SuperComputing 2017 Slideshow

SCINet Network Operations Center At SuperComputing 2017

The network infrastructure required to run a massive tradeshow may not seem that exciting, but Supercomputing 17's SCinet network is an exception. This massive collection of eight racks consisted of $66 million in hardware and software from 31 contributors. The network provided 3.63 Tb/s of WAN bandwidth to multiple locations all around the world. It required 60 miles of fiber, 2,570 fiber patches, and 280 wireless access points. The final SCinet network was the culmination of a year of planning and two weeks of assembly with 180 volunteers. Tearing down is easier than building up, so the volunteers were able to disassemble the entire network in one day.

The Stratix 10 Development Board

Intel announced its Stratix 10 FPGAs back in October 2016. The new FPGA comes with a quad-core ARM Cortex-A53 processor, though we imagine that will be swapped out with Intel cores in future models. The card also has the option for embedded HBM2 in the package.

We spotted a development board at the Reflex CES booth. Reflex CES designs custom embedded solutions and is working on a Stratix 10 GX/SX design that features three onboard DDR4 banks. It currently has three models shipping.

The beefier Intel Stratix 10 MX models come with HBM2 in the package, so Intel can mix and match components. That's a key advantage of Intel's new EMIB (Embedded Multi-Die Interconnect Bridge). This technology (deep dive here) made its debut on the Stratix 10 line of FPGAs and also serves as one of the key technologies enabling Intel's surprising use of AMD's graphics on its next-gen H-Series mobile processors.

The development board obviously requires quite a bit of cooling, but that's the result of the passive heatsink on the device. Like most server components, the high rate of linear airflow inside of a server will keep it comfortably within its normal operating temperature.

Intel's Arria 10 Solution

Speaking of Intel's FPGA's, the company announced last month that it would bring its Programmable Acceleration Card to market with the Arria 10 GX FPGA. The company had the card displayed in its booth, but it will eventually make its way into OEM systems from Dell EMC, among others.
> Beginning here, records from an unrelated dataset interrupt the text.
* amorphous In-Zn oxide (In:Zn = 1:2), O atom (bonded to 1 In and 3 Zn; 3.68 Å from the defect) at interstitial H (charge +1; as a hydroxyl; nearest metals Zn at 2.4 Å, Zn at 2.6 Å, Zn at 2.6 Å, In at 2.7 Å and Zn at 2.8 Å): LAK on r²SCAN geometries (remark: such values missed their lab check; a learned potential made the glass) NQCC C_Q for ¹⁷O 2.01 MHz
* beta-Ga2O3, Si_{Ga}–V_{Ga} pair, lowest-energy structure on the migration pathway: DFT (PBEsol) (remark: depends on the cell's size; a rival form or path lies close; not checked against measurements) minimum principal component of the elastic dipole tensor, charge state -2, Fermi level at the valence band maximum (positive for expansion) -19.4 eV, intermediate principal value of the elastic dipole tensor (positive = expansive) for charge state -2, Fermi level at the VBM -0.4 eV, highest elastic dipole principal value for the defect with charge -2, Fermi level at the top of the valence band (expansion positive) 2.8 eV
* alpha-Al2O3 (R-3c, #167), N_{O}–N_{O} pair, charge +2, spin 1, about C1 symmetry, nucleus: Al with 5 O at 1.83 to 1.98 Å and 1 N at 2.12 Å, 2.9 Å from the atom with the most spin: r²SCAN on HSE06 geometries e²qQ/h of ²⁷Al 4.71 MHz, atomic spin population (Voronoi partitioning) 0.033 electrons
* CNTi2 (I41/amd, #141), vacancy-mediated silicon diffusion, ordered-alloy cell, substitutional defect at Ti as a complex with a Ti monovacancy: optB86b-vdW on r²SCAN geometries (remark: not checked against measurements) impurity–vacancy binding energy (positive if attractive) 0.32 eV
* bare, unpassivated NiSi(010) (space group No. 62, Pnma setting, b shortest), Cl atom (bonded to B, and to Si of the surface) of intact adsorbed BCl3, 0.89 nm⁻² coverage: r²SCAN ΔSCF on r²SCAN+rVV10 geometries (remark: its lab check passed, but had no case like this; the thin slab distorts; the surface is metastable, as it has a lower form; at best metastable, as a reacted form is lower) Cl 2p3/2 XPS peak position on a Fermi-referenced binding-energy scale calibrated with one measured line 199.44 eV
* single Pt adatom on a suspended As monolayer with the buckled hexagonal structure: rev-vdW-DF2 (remark: the same atoms are lower as another defect; depends on the cell's size; not checked against measurements) E^f[D^0] with fcc Pt as the Pt reservoir 1.84 eV
* amorphous phase of In-Ga-Zn-O with 4:1:1 cation stoichiometry, In atom (bonded to 5 O; 3.78 Å from the defect) at an O vacancy (charge +2; the missing O was bonded to 3 In and 1 Ga; nearest metals Ga at 2.1 Å, In at 2.5 Å, In at 2.5 Å, In at 2.6 Å and Zn at 2.8 Å): HSE06 on r²SCAN geometries (remark: such values missed their lab check, which had only other elements; a learned potential made the glass) indium-115 quadrupolar coupling C_Q -109 MHz
* clean Mo(110) surface, Cl atom (bonded to Si) of intact adsorbed Si(nPr)Cl3, 0.89 nm⁻² coverage: r²SCAN+rVV10 (remark: at best metastable, as a reacted form is lower) bond distance R(Cl–Si) 2.04 angstrom, vertical position with respect to the top non-H surface atom prior to adsorption 5.6 angstrom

The company said the card will become available in the first half of 2018.

The Arria 10 FPGA features 1.15 million logic elements. The card connects to the host via a PCIe 3.0 x8 connection and comes with 8GB of onboard DDR4 memory and an undisclosed amount of flash storage. It also features an integrated 40Gb/s "capable" QSFP+ interface for networking. 

Xilinx FPGA And EPYC Server

Xilinx had several demos of FPGA-enabled workloads and systems in action. Of course, the single-socket EPYC server paired with four VU9P Virtex UltraScale+ FPGAs caught our eye. This system serves as a perfect example of the capabilities borne of EPYC's burly PCIe connectivity. Memory capacity and performance is also a limiting factor for many workloads, so EPYC's 145GB/s of bandwidth, eight DDR4 channels, and 2TB of memory capacity for a single socket server is a good fit for many diverse workloads.

We took a deeper look at the system in our "Xilinx Pairs AMD's EPYC With Four FPGAs" article.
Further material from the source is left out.